To love is to care deeply enough about an idea to see it come into being, whether that idea is a romance with another person, writing a novel or starting a business. Love sparks your desire to learn all you can about that someone or something. It is what keeps us engaged during difficult times. Love can lead to disappointments and joys. It requires two oppositional forces in a person: the vulnerability of openness and the protection of strength.

Vulnerability and strength are two sides of one coin, and each requires courage. From vulnerability comes strength if approached with an honest, open conscience, a clear heart, and the resolve to persevere through disappointments and successes. An authentic, lasting relationship that has give and take is built from honesty, trust and support. To be honest requires a certain amount of showing your soft underbelly, to test if you and your ideas will be supported. Will you click with this person? Is there viability in this notion, this business or personal relationship?

Human instinct tells us to shelter, to protect the tender parts of ourselves from harm. Protecting ourselves from harmful intentions is wise. This instinct can also be a roadblock to fully embracing the possibilities within the world. Readiness to share (a part of oneself, a piece of writing or a new skill) is vital, and hesitation to do so is natural. But an ungrounded or unproductive fear that perpetually keeps you in a state of "as soon as," "if only" or "yes, but" leaves little room for love. Ask yourself: Is this fear real, or is it an idea worth exploring and testing? Can you build enough trust in yourself, in the other person or in the situation to imagine an idea coming into being?

Trust, of course, comes over time when you consistently (in most cases, incrementally) expose your soft side without incurring harm. Like tempering steel or hardening off plants to toughen them up, you're made of strong stuff when tested, provided that the testing comes with the intention of cultivating something more, something sincere and honest. When this happens, it is more likely that no attribute, opportunity or skill is wasted, overlooked or underutilized. All parties involved grow as a result. These bona fide relationships are strong foundations upon which we can build sustaining lives. They provide a foundation for us to be brave enough to make the most of rich qualities with which we have been endowed. From this, community is fostered, and we create possibilities to support the greater good for all parties.

Love drives you to mastery. You work to learn everything about that person or to know all the nuances of a particular job. You put in the hours, no matter how many are needed to fully know, because you are prompted to remain engaged long enough to experiment, take risks and learn.

Love disappoints when nothing seems to go right between you and your sweetheart or when a project seems to drag on forever.
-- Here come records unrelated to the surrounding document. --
Simulation summary

| Crystal | Space group | Case | measured | Theory | Remark | Result |
|---|---|---|---|---|---|---|
| EuSc4O6 | Cmcm | - | - | r2SCAN | - | shear modulus of elasticity 85 GPa; E 218 GPa |
| Gd4Bi2O9 | P-3m1 | - | - | r2SCAN | - | magnetic moment 0.0 μB/atom |
| Ba5V3O12F | P63/m | interstitial H | - | derived from HSE06, and from the study of a defect (r2SCAN, against HSE06's band edges) | - | energy of formation of singly positively charged hydrogen with the Fermi energy at the hydrogen donor level 1.74 eV |
| ScNi5 | F-43m | - | ScNi5 (P6/mmm): volume 12.34 Å³/atom (diffraction) | r2SCAN | - | mean atomic volume 12 Å^3/atom |
| Be3WN4 | P6_3mc | - | - | r2SCAN | - | shear modulus of elasticity 117 GPa; E 293 GPa |
| TaPt2(101) surface | Pnma | - | - | r2SCAN | - | WF 4.7 eV |
| Cu2WO4 | C2/c | - | Cu2WO4 (P1): volume 12.58 Å³/atom (diffraction) | r2SCAN | - | mean atomic volume 13 Å^3/atom |
| Tl4Al2SiTe2S5 | P-1 | - | - | G0W0@r2SCAN | - | calculated G0W0 band gap 1.58 eV |
| BaTeS3 | Pnma | - | - | r2SCAN | - | mean atomic volume 29 Å^3/atom |
| MoRh2Pt6 | P-31m | - | - | r2SCAN | - | calculated VBM–CBM gap 0.0 eV |
| Cs2HfO3(100) surface | Cmcm | - | - | r2SCAN+rVV10 | - | surface energy 0.3 J/m^2 |
| Ca2Sn5Te8(101) surface | P4/mmm | - | - | r2SCAN+rVV10 | - | surface energy 0.4 J/m^2 |
| TiTaReIn | P4/nmm | - | - | r2SCAN | - | magnetic moment 0.0 μB/atom |
| TiAl2Ge(112) surface | I4/mmm | sites: 1 | - | RPA, on RPBE's structures | - | ΔE_Cl* (RPA) -1.20 eV; ΔE_ads of OH at the RPA level -1.15 eV; E_ads(Cl) − E_ads(OH) (RPA) -0.05 eV |
| Ti21W2O48 | Pmm2 | - | - | r2SCAN+U | - | mean atomic volume 11 Å^3/atom |
| CsGaSb4Si2Se12 | P-42c | - | - | r2SCAN+rVV10 | - | magnetic moment 0.0 μB/atom |
| PdGe7V16O48 | P-1 | - | - | r2SCAN+U | - | volumetric mass density 4.98 g/cm3; formation energy ΔE_cp relative to the most competing phases 51 meV atom⁻¹ |
| Bi2Hf24Zr11Ge11O96 | P1 | - | - | r2SCAN | - | formation energy -3.2 eV atom⁻¹ |
| InGaS2 | Cmc2_1 | - | - | r2SCAN+rVV10 | - | magnetic moment 0.0 μB/atom |
| Ca2BN2H | P2_1/m | - | - | r2SCAN | - | magnetic moment 0.0 μB/atom |
| HfNi3 | I4/mmm | (100) surface, no spin | - | r2SCAN | - | WF 4.3 eV |
| Re8OsSiAs20(100) surface | C2/m | - | - | r2SCAN | on (100), next to Os | activation barrier E_a for H2(ads) dissociation calculated with the r2SCAN functional 0.08 eV; DFT-r2SCAN transition-state energy for bond cleavage in H2 -0.29 eV; final-state energy for H2 dissociation onto adjacent sites (r2SCAN) -0.31 eV |
| Ba4Nd2Cu5TaO14(120) surface | Pmm2 | - | - | r2SCAN | - | surface energy 1.1 J/m^2 |
| Re5RuN2 | P2/m | - | - | r2SCAN | - | shear modulus of elasticity 216 GPa; E 549 GPa |
| ZnHfTa2O8 | C2/c | - | - | HSE06 | without LO-TO splitting | highest-frequency Γ mode without LO–TO splitting 860 cm-1 |
| SiC | Pnnm | - | - | the study of doping limits (r2SCAN, against HSE06's band edges) | - | lowest Fermi level attainable by p-type doping, referenced to the VBM -0.59 eV; CBM energy minus n-type Fermi-level pinning energy -0.82 eV; larger of the doping-limit offsets E_C − E_lim(n) and E_lim(p) − E_V -0.59 eV |
| Sc3Hf2Ga3 | P6_3/mcm | - | - | r2SCAN | - | volumetric mass density 7.11 g/cm3; formation energy ΔE_cp relative to the most competing phases 39 meV atom⁻¹; atomization energy per atom 4.70 eV atom⁻¹; density of states at the Fermi level 0.87 per eV per atom |
| Pb3Ir4O14(10-11) surface | R-3m | - | - | r2SCAN | - | surface energy 1.1 J/m^2 |
| Rb2O | R-3m | - | Rb2O (Fm-3m): volume 25.52 Å³/atom (diffraction) | HSE06+D3 | - | mean atomic volume 30 Å^3/atom |
| Zr4NiPd11 | Amm2 | - | - | r2SCAN | - | formation energy -0.8 eV atom⁻¹ |
| Cs6Pb5GaBr18(01-2) surface | P-1 | - | - | r2SCAN+rVV10 | - | surface energy 0.2 J/m^2 |
| Ba2Nb5HO9 | P4/mmm | - | - | r2SCAN | - | formation energy -2.7 eV atom⁻¹ |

Love can create a chasm between vision and reality. Inevitably, what you end up with is a "failure" compared to your idealized original vision. But that is not a bad thing, because we cannot have what is unattainable in reality.

However, if you remain loyal to a good idea or nurturing relationship, you create something that is sustaining and nearly has a life force of its own. Love also pulls you through hard times, especially when the lure of a shiny new idea beckons.

Love provides for reconciliation. Staying focused on the intrinsic rewards of your relationship or your work gives you the ability to stay motivated for the means of your efforts rather than by the ends. When you love, you continually find ways to re-engage despite the distance between your impossible heady visions that come with infatuation and the reality of loving.

Love is brave. Take, for example, this anecdote about a client of mine. She received a thank-you gift, a generous gift certificate to a spa, for her years of service on a board. She appreciated the thoughtful gift, but she simply does not enjoy spas. Instead of being disappointed and resentful, she saw it as an opportunity. "People need to know me better, and I need to allow that (to happen). I am going to be more authentic to let people know me and really get to know others. Yes, I am risking exposure to criticism, but the reward more than outweighs the risk of criticism. The joy you miss by not doing this is great."

Now she trusts herself enough to be open and love more, wisely.